I've tried with this

$("#submit_review").unbind().click(function() {
var chx = document.getElementsByName("Voto");
for (var i=0; i<chx.length; i++) {
   // If you have more than one radio group, also check the name     attribute
   // for the one you want as in && chx[i].name == 'choose'
   // Return true from the function on first match of a checked item
   $.post("php/insert_comment.php" );
     return true;

}
 // End of the loop, return false
 alert("Seleziona almeno il voto!");
return false;
});

But there it's not working. It's strange because with a button submit and a

 <form role="form" id="review-form" method="post" action="php/insert_comment.php">

It was working. But now I have to do this without a button type "Submit"

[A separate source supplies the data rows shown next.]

Calculated properties

PET-MAD-S 1.6 (machine-learned potential) predicts that tetragonal PdCl4 [I4_1md, tetragonal] has a highest zone-centre vibration of the computed cell of 356.1 cm⁻¹.

SevenNet-0 (machine-learned potential) gives trigonal CsKBiF6 [P3m1, trigonal] a highest zone-centre vibration of the computed cell of 440.1 cm⁻¹.

r2SCAN predicts that Ca2VO3 [Immm] (+1.6% uniaxial strain along [010], other dimensions held) has a highest zone-centre vibration of the computed cell of 499.1 cm⁻¹, a largest spin moment on one atom of 2.344 μB, an energy relative to the unstrained cell of 2.639 meV/atom and a uniaxial stress, positive in tension of 4.173 GPa.

PBEsol predicts that monoclinic LaYMo2N6 [Pm, monoclinic] has a highest zone-centre vibration of the computed cell of 930.0 cm⁻¹.

PBEsol gives tetragonal NiPdSi4 [P4/mmm, tetragonal] a highest zone-centre vibration of the computed cell of 397.9 cm⁻¹.

HSE06 gives CsRbInBr5 [Pmmm] a highest zone-centre vibration of the computed cell of 194.9 cm⁻¹.

PET-MAD-S 1.6+D3(BJ) (machine-learned potential) gives monoclinic YBiSe2F2 [Pm, monoclinic] a highest zone-centre vibration of the computed cell of 373.0 cm⁻¹ and an energy of mixing from BiSeF and YSeF in the P3m1 structure of -14.55 meV/atom.

PBEsol predicts that triclinic MgCdZnSe2S [P1, triclinic] has a highest zone-centre vibration of the computed cell of 338.8 cm⁻¹, an energy of mixing from MgCdZnSe3 and MgCdZnS3 in the Cm structure of -0.029 meV/atom and a hole mass (harmonic mean over directions) of 0.361 m_e.

MACE-MPA-0 (machine-learned potential) predicts that monoclinic AlBiTe2 [C2/c, monoclinic] has a highest zone-centre vibration of the computed cell of 266.5 cm⁻¹.

r2SCAN gives W8AlGa3 [Immm] a highest zone-centre vibration of the computed cell of 337.3 cm⁻¹ and an energy of mixing from W2Al and W2Ga in the I4/mmm structure of -0.161 meV/atom.

B3LYP+SOC predicts that tetragonal ordered Mg0.5Hg0.5Se [P-4m2, tetragonal] has a highest zone-centre vibration of the computed cell of 263.4 cm⁻¹.

HSE06 predicts that trigonal BaNb2F6 [P-31m, trigonal] has a highest zone-centre vibration of the computed cell of 514.4 cm⁻¹.

HSE06 gives triclinic In2Ga3AlP2As4 [P1, triclinic] a highest zone-centre vibration of the computed cell of 396.9 cm⁻¹ and an energy of mixing from Ga5AlP2As4 and In5AlP2As4 in the R3 structure of 12.12 meV/atom.

r²SCAN+D3(BJ) gives YGaTe3 [Cmc21] a highest zone-centre vibration of the computed cell of 224.0 cm⁻¹.

MACE-MPA-0 (machine-learned potential) predicts that rhombohedral NaLi2O3 [R32, rhombohedral] has a highest zone-centre vibration of the computed cell of 724.5 cm⁻¹.

r2SCAN gives cubic CoAl2 [Fm-3m, cubic] a highest zone-centre vibration of the computed cell of 340.1 cm⁻¹, a Poisson's ratio (Hill average) of 0.315, a longitudinal speed of sound in a polycrystal of 6.832 km/s, a transverse speed of sound in a polycrystal of 3.548 km/s and an elastic Debye temperature of 482.7 K.

PBEsol gives AlGa2B6 [R-3m] (remark: doubtful) a highest zone-centre vibration of the computed cell of 923.5 cm⁻¹.

PET-OMat-S (machine-learned potential) predicts that NaCeS2 [R-3m] has a highest zone-centre vibration of the computed cell of 241.8 cm⁻¹.

HSE06 predicts that tetragonal Mg2OS [I-42d, tetragonal] has a highest zone-centre vibration of the computed cell of 495.6 cm⁻¹.

MACE-MPA-0 (machine-learned potential) gives monoclinic ZnGePSb [Cm, monoclinic] a highest zone-centre vibration of the computed cell of 335.6 cm⁻¹.

PBEsol predicts that monoclinic AcCuF6 [C2/m, monoclinic] (external pressure of 2.5 GPa) has a highest zone-centre vibration of the computed cell of 567.8 cm⁻¹ and a largest spin moment on one atom of 1.100 μB.

SevenNet-l3i5 (machine-learned potential) predicts that orthorhombic SrIrFeGe2 [F222, orthorhombic] has a highest zone-centre vibration of the computed cell of 248.6 cm⁻¹.

PET-MAD-S 1.6 (machine-learned potential) gives SnSi [Amm2] a highest zone-centre vibration of the computed cell of 437.3 cm⁻¹.

r2SCAN predicts that Na6AsPS8 [Pm] has a highest zone-centre vibration of the computed cell of 549.0 cm⁻¹ and an energy of mixing from Na3AsS4 and Na3PS4 in the Pmn21 structure of 0.255 meV/atom.

r2SCAN predicts that FrRuCl4F2 [P-1] (remark: not the ground state) has a highest zone-centre vibration of the computed cell of 610.9 cm⁻¹ and a largest spin moment on one atom of 1.699 μB.

HSE06 predicts that monoclinic KTlCu4Nb2S8 [Pm, monoclinic] has a highest zone-centre vibration of the computed cell of 455.7 cm⁻¹.

HSE06 predicts that Si3GeS4Se4 [P1] has a highest zone-centre vibration of the computed cell of 534.5 cm⁻¹ and an energy of mixing from GeSSe and SiSSe in the Cc structure of -1.563 meV/atom.

r2SCAN predicts that monoclinic Cs5HBrF3 [Cm, monoclinic] has a highest zone-centre vibration of the computed cell of 611.8 cm⁻¹ and an energy of mixing from Cs5HF4 and Cs5HBr4 in the C2/m structure of 33.52 meV/atom.

PBEsol gives Ca4Ga6O13 [I-43m] a highest zone-centre vibration of the computed cell of 726.3 cm⁻¹.

MACE-MPA-0 (machine-learned potential) predicts that rhombohedral AgAuSrSnCl6 [R3, rhombohedral] has a highest zone-centre vibration of the computed cell of 232.8 cm⁻¹.

PET-OMat-S (machine-learned potential) predicts that monoclinic MgMn2O3 [C2/m, monoclinic] (remark: doubtful) has a highest zone-centre vibration of the computed cell of 507.2 cm⁻¹.

PBEsol predicts that monoclinic FrRbCu2Te2 [C2/m, monoclinic] has a highest zone-centre vibration of the computed cell of 181.3 cm⁻¹.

Thank you to all in advance

Answer 1

Single quotes treat $ as a string

$sql = "INSERT INTO recensione (Titolo_R, Voto_R, Commento_R, IDnegozio_R, Email_R, Utente_R, Data_R) 
    VALUES ('".$title_rew."', '".$voto_rew."', '".$review_rew."','".$id_rew."','".$_SESSION['emailSessione']."','".$_SESSION['usernameSessione']."','$current_date')";

Answer 2

just try this

$.ajax({
    url : "php/insert_comment.php",
    type : "post",
    data : $("#review-form").serialize();
    success : function(data){
        alert(data); // show when ajax return response from php script
    }
})

Answer 3

for that registered onclick event on that button and send ajax request using jquery

$.ajax({
type:'POST',
url : "your url",
data : $('form').serializeArray(),
cache: false,
success:function(response){
console.log(response) // your result from php
}
})